There are lots of these (I think there are something like 2^27 - that's 134,217,728 - combinations for 28 as, because each a can either be part of the previous group, or start its own group), so it takes a long time.

answered Oct 17 '22 12:10

Andy Turner

I don't know Perl too well but the Python version is not equivalent to the Java one. You are using search() but the Java version is using matches(). The equivalent method in Python would be fullmatch()

When I run your examples in Python (3.8.2) with search() I get quick results as you do. When I run it with fullmatch() I get poor (multi-second) execution time. Could it be that your Perl example is also not doing a full match?
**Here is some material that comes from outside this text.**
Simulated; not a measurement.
{"formula": "Cr4SnSe8", "space_group": "R-3m", "property": "electric field gradients and quadrupole couplings", "method": {"name": "r²SCAN", "program": "dft", "known_error": "In our tests on 74 crystals, none a known magnet or with a U, 83 quadrupole couplings lay typically 10% from the measured ones, but small ones can be far off, and in four salts with nearly degenerate d orbitals Fe's Mössbauer splittings were mostly 1.6 to 3 times too large."}, "notes": ["The gradients are for atoms at rest. Vzz is the tensor's principal value of largest size. A coupling is the size of eQVzz/h, for the isotope's tabulated quadrupole moment Q (Stone, IAEA, INDC(NDS)-0833, 2021). A site's number counts its element's sites in the structure's order.", "Spin–orbit coupling is left out, which can move the gradients at and beside Sn. In our tests it moved some heavy elements' by next to nothing, and Bi's in Bi₂Se₃ by over half.", "The gradients are those of the magnetic state, whose order, uneven filling of the orbitals or slight distortion can give a site a gradient or an asymmetry that the structure's symmetry forbids. Where it makes a site's atoms differ, the largest is given. An NQR line leaves out the hyperfine field of that order, which would split it.", "The remaining notes are on the crystal's structure and ground state.", "Without a U, r²SCAN can turn an insulating sulfide or selenide with moments into a metal, as r²SCAN did GaV₄S₈ in our tests, though most such metals had no gap in HSE06 either.", "r²SCAN can give a metal moments that are too large, or that the real one lacks, and can choose the wrong order."], "caution": "Some of these results are doubtful; see the notes after them.", "structure": {"cell": {"a": 7.252, "c": 19.818}, "sites": [["Cr", "3a", 0, 0, 0], ["Cr", "9e", 0.5, 0, 0], ["Sn", "3b", 0, 0, 0.5], ["Se", "6c", 0, 0, 0.2606], ["Se", "18h", 0.166, 0.834, 0.5949]], "relaxed_in": "r²SCAN", "starting_structure": "a calculated one from the Alexandria database"}, "values": {"sites": {"Cr1": {"Vzz_1e21_V_per_m2": 0.36, "asymmetry": 0.0, "Vzz_axis": "along c", "isotope": "53Cr", "quadrupole_coupling_size_MHz": 1.31, "highest_NQR_line_MHz": 0.654}, "Cr2": {"Vzz_1e21_V_per_m2": -1.83, "asymmetry": 0.28, "Vzz_axis": "towards a neighbouring Se", "isotope": "53Cr", "quadrupole_coupling_size_MHz": 6.65, "highest_NQR_line_MHz": 3.37}, "Sn": {"Vzz_1e21_V_per_m2": -2.98, "asymmetry": 0.0}, "Se1": {"Vzz_1e21_V_per_m2": -11.9, "asymmetry": 0.0}, "Se2": {"Vzz_1e21_V_per_m2": 14.1, "asymmetry": 0.51}}}, "ground_state": {"method": "r²SCAN", "program": "dft", "energy_above_hull_meV_per_atom": 63, "magnetic_order": "antiferromagnetic", "kind_of_order_is_decided_in_this_method": false}, "notes_on_the_results": {"notes": ["At Cr1, a coarser mesh of k-points changes the gradient by 17%.", "By Löwdin's projections, Cr1's d orbitals hold 4.78 electrons, and dxy + dx²−y² − (dxz + dyz)/2 − dz² is +0.05, with z along the axis of Vzz; Cr2's d orbitals hold 4.76 electrons, and dxy + dx²−y² − (dxz + dyz)/2 − dz² is −0.08, with z along the axis of Vzz. These counts move charge from anions to cations, so they compare only between sites with like neighbours, and to about 0.03 electron. A positive imbalance makes Vzz more positive, but uneven p orbitals, which aren't counted, often outweigh it.", "At Sn, Se1 and Se2, a coarser mesh of k-points may change the gradient by up to a quarter, or by 0.04 × 10²¹ V/m² where it is small.", "The remaining notes are on the crystal's structure and ground state.", "The magnetic order is undecided, since the lowest states are too close to rank with confidence."]}, "run_times": {"this_property": ["r²SCAN single point with electric field gradients, 2 runs (26 atoms, spin-polarised): 34 s (108 k-points) and 46 s (196 k-points) on 16 vCPUs (AMD EPYC).", "r²SCAN single point (26 atoms, 200 k-points, spin-polarised): 68 s on 16 vCPUs (AMD EPYC).", "Together these used 39 vCPU-minutes."]}}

BTW: if you want to try the Java version of search you would use:

Pattern.compile("(a+)+b").matcher("aaaaaaaaaaaaaaaaaaaaaaaaaaaabs").find();

There might be some slight difference in the semantics but it should be close enough for this purpose.

answered Oct 17 '22 14:10

JimmyJames

The extra + causes a lot of backtracking (in a naive regexp implementation) when the string cannot be matched. If the string can be matched, the answer is known in the first try. This explains why the case 2 is fast and only case 3 is slow.

answered Oct 17 '22 13:10

Henry

The site https://swtch.com/~rsc/regexp/regexp1.html has some detailed information on regular expression implementation techniques and the theory behind them. I know link only answers are bad, but this is worth reading, showing an example regular expression that completes in 30 micro seconds with the better implementation, and 60 seconds (2 million times slower) with the better known and more obvious way.

It says

"Today, regular expressions have also become a shining example of how ignoring good theory leads to bad programs. The regular expression implementations used by today's popular tools are significantly slower than the ones used in many of those thirty-year-old Unix tools."

Other answers saying that the extra + causes too much backtracking are correct, but only if you ignore the good theory.